Northern Housing Webinar Series

Building Indigenous Housing Sovereignty

Stan Knight, a member of Opaskwayak Cree Nation, leads Zachary Knight Enterprises (ZKE) with over 30 years of experience in Indigenous housing and infrastructure. ZKE empowers communities through project management, asset planning, and culturally grounded solutions. Its flagship initiative, Inspector in a Box (IIAB), trains local members to perform home inspections using advanced tools like drones and thermal cameras. This reduces reliance on external contractors while opening employment pathways. With a deep commitment to self-determination, Stan’s work centers Indigenous leadership in addressing housing challenges across Turtle Island.

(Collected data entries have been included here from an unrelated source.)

Relaxed point defects in Ga2Al4O9 (P-3c1)

Each is one defect in a periodic cell, named by the atoms that it adds and removes. Nearby atoms may have rearranged, and its site needn't be the most stable one. Unless it was free, the lattice is the bulk crystal's, which may come from another functional.

One interstitial H atom (Al72Ga36HO162, atomic moments summing to 0.7 μB), relaxed in r2SCAN:
271
Lattice="-14.5036 0 0 -7.2518 -12.5605 0 -7.2518 4.1868 13.1524" pbc="T T T"
H -9.669 0 0
Al -16.922 -9.755 0.234
Al -12.08 -9.767 0.236
Al -7.258 -9.765 0.236
Al -14.503 -5.582 0.236
Al -9.67 -5.59 0.236
Al -4.835 -5.583 0.236
Al -12.099 -1.404 0.234
Al -7.239 -1.402 0.235
Al -2.418 -1.395 0.236
O -20.8 -11.111 1.079
O -15.937 -11.076 1.104
O -11.12 -11.119 1.078
O -18.573 -9.933 1.077
O -13.726 -9.926 1.079
O -8.906 -9.931 1.078
O -16.234 -8.251 1.078
O -11.399 -8.257 1.078
O -6.567 -8.258 1.079
O -18.372 -6.93 1.079
O -13.537 -6.931 1.078
O -8.703 -6.934 1.078
O -16.154 -5.742 1.077
O -11.321 -5.745 1.079
O -6.485 -5.745 1.078
O -13.819 -4.072 1.079
O -8.985 -4.084 1.08
O -4.148 -4.073 1.078
O -15.957 -2.746 1.077
O -11.119 -2.744 1.077
O -6.28 -2.75 1.078
O -13.745 -1.561 1.078
O -8.875 -1.595 1.105
O -4.067 -1.558 1.079
O -11.447 0.11 1.105
O -6.568 0.116 1.078
O -1.733 0.115 1.078
Ga -19.338 -8.373 1.906
Ga -14.502 -8.372 1.907
Ga -9.67 -8.374 1.908
Ga -16.921 -4.187 1.907
Ga -12.087 -4.187 1.906
Ga -7.252 -4.189 1.907
Ga -14.506 0 1.907
Ga -9.67 0 1.915
Ga -4.835 0 1.906
Al -19.346 -11.165 2.447
Al -14.5 -11.159 2.447
Al -9.67 -11.165 2.442
Al -16.92 -6.977 2.442
Al -12.086 -6.978 2.442
Al -7.252 -6.979 2.442
Al -14.505 -2.791 2.441
Al -9.666 -2.798 2.447
Al -4.834 -2.793 2.442
O -22.523 -11.234 3.289
O -17.688 -11.236 3.288
O -12.85 -11.234 3.29
O -20.105 -9.699 3.29
O -15.264 -9.695 3.295
O -10.435 -9.7 3.289
O -17.807 -8.375 3.287
O -12.971 -8.373 3.289
O -8.138 -8.374 3.289
O -20.103 -7.049 3.289
O -15.269 -7.047 3.288
O -10.434 -7.048 3.289
O -17.686 -5.513 3.289
O -12.851 -5.512 3.288
O -8.017 -5.515 3.289
O -15.39 -4.187 3.288
O -10.556 -4.189 3.29
O -5.72 -4.188 3.288
O -17.687 -2.862 3.289
O -12.852 -2.861 3.287
O -8.015 -2.868 3.296
O -15.271 -1.327 3.288
O -10.433 -1.327 3.289
O -5.601 -1.327 3.287
O -12.98 0.001 3.296
O -8.139 0.001 3.289
O -3.305 0 3.289
Al -21.757 -9.77 4.136
Al -16.92 -9.769 4.135
Al -12.086 -9.768 4.136
Al -19.338 -5.583 4.135
Al -14.503 -5.582 4.134
Al -9.668 -5.584 4.136
Al -16.921 -1.396 4.134
Al -12.088 -1.396 4.135
Al -7.251 -1.398 4.135
Ga -19.338 -8.374 4.67
Ga -14.503 -8.373 4.672
Ga -9.669 -8.374 4.671
Ga -16.921 -4.187 4.671
Ga -12.086 -4.188 4.67
Ga -7.251 -4.188 4.672
Ga -14.505 -0.001 4.672
Ga -9.669 -0.001 4.674
Ga -4.834 -0.001 4.67
O -23.207 -9.816 5.499
O -18.372 -9.817 5.497
O -13.537 -9.816 5.499
O -21.07 -8.489 5.499
O -16.236 -8.488 5.499
O -11.401 -8.489 5.499
O -18.571 -6.816 5.498
O -13.737 -6.815 5.498
O -8.903 -6.817 5.5
O -20.789 -5.63 5.499
O -15.955 -5.629 5.498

This 30-minute presentation will introduce the work of Zachary Knight Enterprises (ZKE) and the Inspector in a Box (IIAB) program, two initiatives advancing Indigenous-led solutions to the housing crisis across Turtle Island. We will explore how these programs are reshaping housing delivery by centering Indigenous knowledge, supporting workforce development, and leveraging existing funding to create sustainable, scalable, and community-driven housing systems. Participants will gain insight into ZKE’s nation-building approach and IIAB’s practical tools for asset management, training, and inspection, designed For Indigenous, By Indigenous.

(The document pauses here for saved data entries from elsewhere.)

Ge -12.022 2.123 -3.537
Ge -6.363 2.121 -3.536
Ge -0.705 2.118 -3.532
Ge -14.852 4.955 -3.536
Ge -9.193 4.952 -3.536
Ge -3.533 4.951 -3.533
Ge -12.021 7.782 -3.531
Ge -6.364 7.782 -3.533
Ge -0.706 7.784 -3.534
Ge -14.852 10.61 -3.536
Ge -9.196 10.61 -3.532
Ge -3.532 10.61 -3.534
Ge -12.022 13.436 -3.54
Ge -6.36 13.435 -3.536
Ge -0.706 13.435 -3.536
Ge -14.851 16.265 -3.54
Ge -9.192 16.265 -3.537
Ge -3.533 16.266 -3.531
Ge -13.437 0.708 -2.123
Ge -7.777 0.706 -2.12
Ge -2.118 0.701 -2.116
Ge -16.265 3.543 -2.117
Ge -10.608 3.538 -2.12
Ge -4.948 3.535 -2.119
Ge -13.44 6.37 -2.117
Ge -7.78 6.367 -2.119
Ge -2.12 6.369 -2.118
Ge -16.267 9.2 -2.115
Ge -10.613 9.198 -2.116
Ge -4.946 9.195 -2.118
Ge -13.436 12.025 -2.122
Ge -7.772 12.022 -2.117
Ge -2.115 12.02 -2.115
Ge -4.945 14.847 -2.117
Ge -16.262 14.851 -2.122
Ge -10.606 14.85 -2.123
Ge -14.851 2.125 -0.706
Ge -9.191 2.123 -0.706
Ge -3.533 2.117 -0.707
Ge -12.024 4.954 -0.704
Ge -6.363 4.952 -0.706
Ge -0.705 4.964 -0.695
Ge -14.854 7.786 -0.698
Ge -9.198 7.782 -0.707
Ge -3.529 7.786 -0.7
Ge -12.03 10.61 -0.699
Ge -6.351 10.611 -0.694
Ge -0.705 10.611 -0.689
Ge -14.85 13.437 -0.707
Ge -9.189 13.436 -0.706
Ge -3.53 13.433 -0.698
Ge -12.021 16.267 -0.708
Ge -6.361 16.263 -0.704
Ge -0.705 16.258 -0.699

A periodic cell (BiGe214, net moment 0.5 μB), relaxed in HSE06:
215
Lattice="-16.9712 0.0001 0 -0.0001 16.9732 0 0 0 -16.9735" pbc="T T T"
Ge -16.263 0.708 -16.266
Ge -10.606 0.711 -16.265
Ge -4.946 0.704 -16.261
Ge -13.44 3.543 -16.262
Ge -7.778 3.538 -16.263
Ge -2.118 3.533 -16.269
Ge -10.612 6.369 -16.261
Ge -4.948 6.368 -16.267
Ge -13.451 9.2 -16.251
Ge -7.783 9.198 -16.27
Ge -2.126 9.196 -16.254
Ge -16.253 12.039 -16.267
Ge -10.604 12.026 -16.267
Ge -2.117 14.837 -16.253
Ge -13.433 14.855 -16.269
Ge -7.774 14.85 -16.264
Ge -16.27 6.4 -16.234
Ge -4.928 12.02 -16.245
Ge -3.532 4.948 -14.86
Ge -6.371 7.782 -14.861
Ge -9.193 10.611 -14.85
Ge -12.014 13.444 -14.857
Ge -14.847 16.269 -14.855
Ge -9.188 16.268 -14.851
Ge -12.023 2.127 -14.849
Ge -6.359 2.123 -14.849
Ge -0.706 2.122 -14.849
Ge -14.859 4.964 -14.843
Ge -9.194 4.955 -14.848
Ge -12.031 7.789 -14.844
Ge -0.694 7.854 -14.788
Ge -14.878 10.616 -14.824
Ge -3.481 10.63 -14.803
Ge -6.355 13.432 -14.847
Ge -0.713 13.406 -14.823
Ge -3.528 16.257 -14.846
Ge -4.945 9.194 -13.455
Ge -13.436 0.708 -13.439
Ge -7.769 0.703 -13.437
Ge -2.115 0.702 -13.434
Ge -16.269 3.542 -13.432
Ge -10.615 3.546 -13.437
Ge -4.944 3.54 -13.435
Ge -13.468 6.4 -13.432
Ge -7.776 6.37 -13.436
Ge -2.123 6.375 -13.45
Ge -10.61 9.201 -13.433
Ge -13.435 12.039 -13.449
Ge -7.773 12.019 -13.434
Ge -16.253 14.844 -13.448
Ge -4.919 14.82 -13.434
Ge -10.604 14.854 -13.439
Ge -16.399 9.414 -13.301
Ge -1.917 11.87 -13.315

Evaluating Alaskan Housing for Climate Adaptation

Based in Anchorage, Alaska where she grew up, Meghan Holtan brings both lived experience and research expertise to questions of housing, climate adaptation, and community wellbeing in northern contexts. Before pursuing her PhD in Urban and Regional Planning at the State University of New at Buffalo, she worked for many years as a planning and housing analyst in Alaska, giving her firsthand understanding of the challenges and innovations happening in northern communities. Her work sits at the intersection of housing, governance, and health equity. Her dissertation research explores how Alaska's housing providers are already innovating for rapid environmental and political change, and how better evaluation and monitoring tools could support and amplify their work. She's particularly drawn to arts-based methods that can widen access to the decision-making processes that shape our built environments.

Social housing providers across Alaska are using new housing designs and technology, rethinking supply chains, and experimenting with programs, policies, and outreach strategies to help the communities they serve adapt to a changing climate. But how do we know what works? This webinar shares findings from interviews with Alaska housing providers, evaluation experts from around the world, and a review of literature. Together with an advisory panel, this knowledge is being used to inform an evaluation approach and monitoring toolset that will be piloted with six Alaska housing projects this winter. Come with your questions and ideas related to evaluation, monitoring, and storytelling about housing in the North.

Designing for Northern, remote, and Arctic Communities

Niss Feiner, C.E.T., CHD, is the Principal Mechanical Designer at Delta-T Designs Inc. and a specialist in northern and Arctic building systems. With a career grounded in both construction and engineering, he focuses on delivering practical, resilient mechanical designs for remote communities across Canada’s North. Niss teaches HVAC technology at George Brown College, instructs nationally with HRAI, and contributes to ASHRAE through authorship and technical committee work, including the Cold-Climate Building Design Guide and the Certified HVAC Designer Study Guide. A frequent speaker at industry events, he offers field-tested insight on cold-climate design, heat pumps, ventilation, and effective engineering practice.

Extreme cold and wind, sparse infrastructure, and an average population density of 0.05 people per square kilometre means that Canada’s northern territories face very unique challenges for building construction. The challenges of a remote, and very cold climate intersecting with the social consequences of colonialism mean that engineers need to have a good understanding of the technical issues, and the lived experiences of the communities involved. This presentation explores the climate impact to building design and operation, logistical and infrastructure challenges that shape building design, and the social and historical context that affects project viability and success.